The Back-to-Back Bar Chart, showing specifically the number of letters in each word, also goes some way to confirming my hypothesis. Again, there is not a spectacular difference, but I can see that there are slightly more short words in the tabloid newspaper and slightly more long words in the broadsheet.
This result confirms that, with my definition of the word, the broadsheet does have a higher readability than he tabloid newspaper. It does not, however, prove the theory. Although my stratified method of data collection appeared to work better than the original method, it still is not enough proof that The Independent has a higher readability than The Mirror, or that any broadsheet newspaper would have a higher readability than a tabloid newspaper.
Katherine Allen
Evaluation
Overall, I do not think this investigation is very accurate or very practical.

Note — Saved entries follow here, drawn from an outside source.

MS-PBEl gives NbTi₂SSe₅ [P3m1] (+3% biaxial strain parallel to (0001)) a DOS within ~0.2 eV of EF of 0.441 states/eV per atom.

PBE0 gives Ba₂Al₂O₅ [P4/mmm] (at a pressure of 5 GPa) a theoretical VBM–CBM gap of 3.39 eV.

r2SCAN meta-GGA predicts that Sc₈Te₃Se₉ [C2] has a theoretical minimum direct band gap of 0.787 eV.

vdW-DF-cx predicts that In₂TeSe [Fmmm] ((010) in-plane biaxial strain of -2.25%, no out-of-plane cell relaxation) has an elastic strain energy of 7.474 meV atom⁻¹ and an average of the two in-plane principal stresses (tension taken as positive) of -1.875 GPa.

r2SCAN meta-GGA predicts that BaOsFeO₆ [P312] has a maximum atom-resolved spin moment of 1.499 μB.

PBEsol+D3(BJ) predicts that C₂H₂Cl₄ [P2₁/c] (remark: doubtful) has an electron effective mass m* of 3.37 m_e.

MS-PBEl gives Lu₂Cu₂SrPbTe₆ [Amm2] a direction-averaged hole mass mh (harmonic mean) of 0.683 m_e.

DFT (PBEsol) gives Ba₃O [Cmme] a bulk elastic modulus of 9 GPa.

HSE06 hybrid DFT predicts that SrBa₂YTe₄ [P2/m] (lattice parameters set to SrCa₂YTe₄ values) has a bulk elastic modulus of 70 GPa.

MACE-MPA-0 (machine-learned potential) predicts that IrAuF₆ [R3̄] (remark: without LO-TO splitting) has an ω_max(Γ) of 519 cm^-1.

HSE06 hybrid DFT gives V₃Cr₂Al [P4/mmm] a DOS within ~0.2 eV of EF of 0.321 states/eV per atom.

TASK gives BaRhO₆I [P312] (remark: doubtful) a direction-averaged hole mass mh (harmonic mean) of 4.948 m_e.

HSE06 hybrid DFT predicts that Y₂Ni₄In₃ [P3̄m1] (lattice parameters set to Y₂Pd₄In₃ values) has a DOS within ~0.2 eV of EF of 0.413 states/eV per atom.

PBEsol+D3(BJ) predicts that Mg₃Cu₄In [I4/mmm] has a DOS within ~0.2 eV of EF of 0.235 states/eV per atom.

DFT (PBEsol) predicts that BaPbTeO₆ [P312] (remark: doubtful) has a direction-averaged hole mass mh (harmonic mean) of 4.939 m_e.

HSE06+D3 predicts that H₅NCl₂ [Imm2] (under +5.4% shear between [010] and [001]) has an electron effective mass m* of 0.46 m_e.

DFT (PBEsol) predicts that TiZnCd₂ [P4/mmm] has a density ρ of 8.022 g/cm^3, an average nearest-neighbor distance ⟨dNN⟩ of 2.881 Å, a unit-cell parameter a of 4.074 Å, a unit-cell edge length c of 4.216 Å and an average Cd-site bond length (12 nearest neighbors) of 2.915 Å.

MACE-MPA-0 (machine-learned potential) gives Co₄Ni₃Ga [I4/mmm] a lowest q = 0 optical phonon frequency ν_opt (minus sign if imaginary) of 125.3 cm^-1.

HSE06+D3 predicts that TiZr₃SSe₇ [P3m1] has a theoretical minimum direct band gap of 0.896 eV.

r2SCAN meta-GGA predicts that W₃GaC₂ [P6₃/mmc] has a unit-cell parameter a of 3.065 Å, a unit-cell edge length c of 18.27 Å, a density ρ of 14.41 g/cm^3 and an average nearest-neighbor distance ⟨dNN⟩ of 2.232 Å.

HSE06 hybrid DFT gives Zr8CoNiGa2 [P422] an E_form of -0.31 eV atom⁻¹.

r2SCAN meta-GGA gives In₃P₂Sb [P31m] an atomic volume of 28.6 A^3/atom.

PET-OMat-S (machine-learned potential) gives Cd₄S₃Se [Pmc2₁] an E_form of -0.64 eV atom⁻¹.

mBEEF predicts that LaMn2 [Fd-3m] (on the lattice of LaAl2) has a DOS within ~0.2 eV of EF of 1.352 states/eV per atom, a DOS spin polarization near EF of -39.05 % and a maximum atom-resolved spin moment of 3.833 μB.

r²SCAN+D3(BJ) predicts that O (oxygen) [I4/mmm] (at 4 GPa, starting from the Fmmm structure) (remark: doubtful: the cell's symmetry or starting geometry may have kept it from a lower structure) has an atomic volume of 9.4 A^3/atom.

LDA+U gives CsInVCl₆ [P312] (up-down-up-down spin configuration) a net spin moment of 0.00 μB/atom.

SOGGA11 gives Sc3ZrNi2 [P4/mmm] an E_form of -0.33 eV atom⁻¹.

PET-MAD-S 1.6 (machine-learned potential) predicts that InS [Fm-3m] (at 1.5 GPa) has a bulk elastic modulus of 58 GPa.

DFT (PBEsol) predicts that Mn₂Co₂PtNi₃ [C2/m] (remark: not the ground state) has a net spin moment of 0.00 μB/atom.

DFT (PBEsol) predicts that tetragonal barium titanate [P4mm] has a theoretical VBM–CBM gap of 1.85 eV. Measurements on BaTiO3 (P4mm) find a band gap of 3.3 eV (perovskite, approximate).

PET-OMAD-S (machine-learned potential) gives Ga2Al2PAs3 [P3m1] (+2% uniaxial strain along [0001]) an atomic volume of 22.4 A^3/atom.

DFT-LDA predicts that CO₂ (carbon dioxide) [P4₂/mnm] (at a pressure of 2 GPa) (remark: doubtful) has a direction-averaged hole mass mh (harmonic mean) of 1.820 m_e.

When considering the amount of words in a whole newspaper, taking just 100 of them to be counted in a sample is not really enough to provide an accurate idea of what the lengths of the words throughout the paper are really like. A lot more words would be needed to do this and counting out the letters in as many words as would be required is not practical. Even if this could be done, it would not be fair to say that a hypothesis that might have been proved through an investigation of just two newspapers would be applicable to all broadsheets and all tabloids. So, not only would a greater number of words need to be sampled, they would also need to be sampled from a greater number of newspapers.
I feel that the way I took my samples was random and unbiased, although a problem I encountered whilst taking my stratified sample was to do with counting the number of pages in each section. Many pages had large pictures or advertisements taking up part of the space. I had to judge how much of the page should be counted, with no real way of measuring. Perhaps, in further investigations I would need to measure the images and work out exactly how much of the page was part of the particular section, in order to get a more accurate result.
I do not think that readability can necessarily be determined by the length of words. This assumption that I made at the beginning of the investigation may well be false and could, therefore, invalidate the whole investigation. It would be true to say that, often, longer words are harder to read than shorter ones, but this is not always the case. For example, words such as 'augur', which are not commonly known or used, would, for most people, be harder to read than regularly used, longer words such as 'determinedly'. I think the readability also depends upon the order of letters in words, and the sounds they make.
Another way of investigating the readability of newspapers might be to actually ask somebody to read the paper and either time how long it takes them, or count how many times they stumble over words, or make mistakes. It would be best if the person reading the newspaper were a child, as they are more likely to have difficulties in reading. I would have to get quite a few children to read, as it would not be fair to make conclusions after testing the theory on just one person. However, it would be very difficult to find a large group of people who are of the same reading level and, if they were not all of the same ability, this could invalidate the investigation.